Having a star-filled team as the Celtics do is great, but when the bulk core of the team has changed, it’s a major challenge for the squad’s head coach to quickly transform them into a contender. It’s a nice problem to have — having talent — but it’s still a daunting task when the talent has little experience playing together. But things get even tougher when the team goes through training camp and preseason, then loses a key star to injury just as the regular season begins. Here’s ESPN Boston reporting:
Brad Stevens was already facing a unique challenge entering the 2017-18 season, when the Celtics brought back just four players from a 53-win team and essentially asked him to rebuild a puzzle that took four seasons of perpetual piece-shifting to construct.

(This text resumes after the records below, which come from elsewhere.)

Cs3CO3F (Pnnm, orthorhombic), (011)-oriented surface
functional: ML-r2SCAN meta-GGA
surface energy σ: 0.21 J m⁻²

amorphous Hf90Ni10 oxynitride with 64% N
functional: ML-r2SCAN meta-GGA
remark: a learned potential made the glass
zero-frequency dielectric constant: 25.6

Si5Ni2Mg3 (Cmcm, orthorhombic)
functional: ML-r2SCAN meta-GGA
electron-phonon resistivity at 300 K: 23.8 μΩ·cm

amorphous tellurium titanium germanium lanthanum oxide (Te0.69Ti0.16Ge0.11La0.04O1.98)
functional: ML-r2SCAN meta-GGA
remark: a learned potential made the glass
zero-frequency dielectric constant: 20.9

Then six minutes into Boston’s season-opener last week in Cleveland, Hayward fractured his ankle as he landed awkwardly after going up for an alley-oop. The team is operating under the notion that Hayward will not play again this season as he begins what Stevens has suggested is at least a five-month recovery.
With new Celtic Marcus Morris still working his way into game shape after missing the start of training camp while on trial in Arizona and Marcus Smart sidelined early in the season with an ankle injury, Stevens found himself operating with a roster in which six of his 12 available bodies were rookies.
At one point late in Tuesday’s win over the New York Knicks, Stevens had a lineup of Jabari Bird (a rookie second-round pick on a G-League two-way contract), Shane Larkin (who played in Spain last season), Abdel Nader (a 2016 second-round draft pick and the G-League Rookie of the Year while stashed domestically last season), Semi Ojeleye (a 2017 second-round pick), and Daniel Theis (a 25-year-old German import this offseason) on the floor.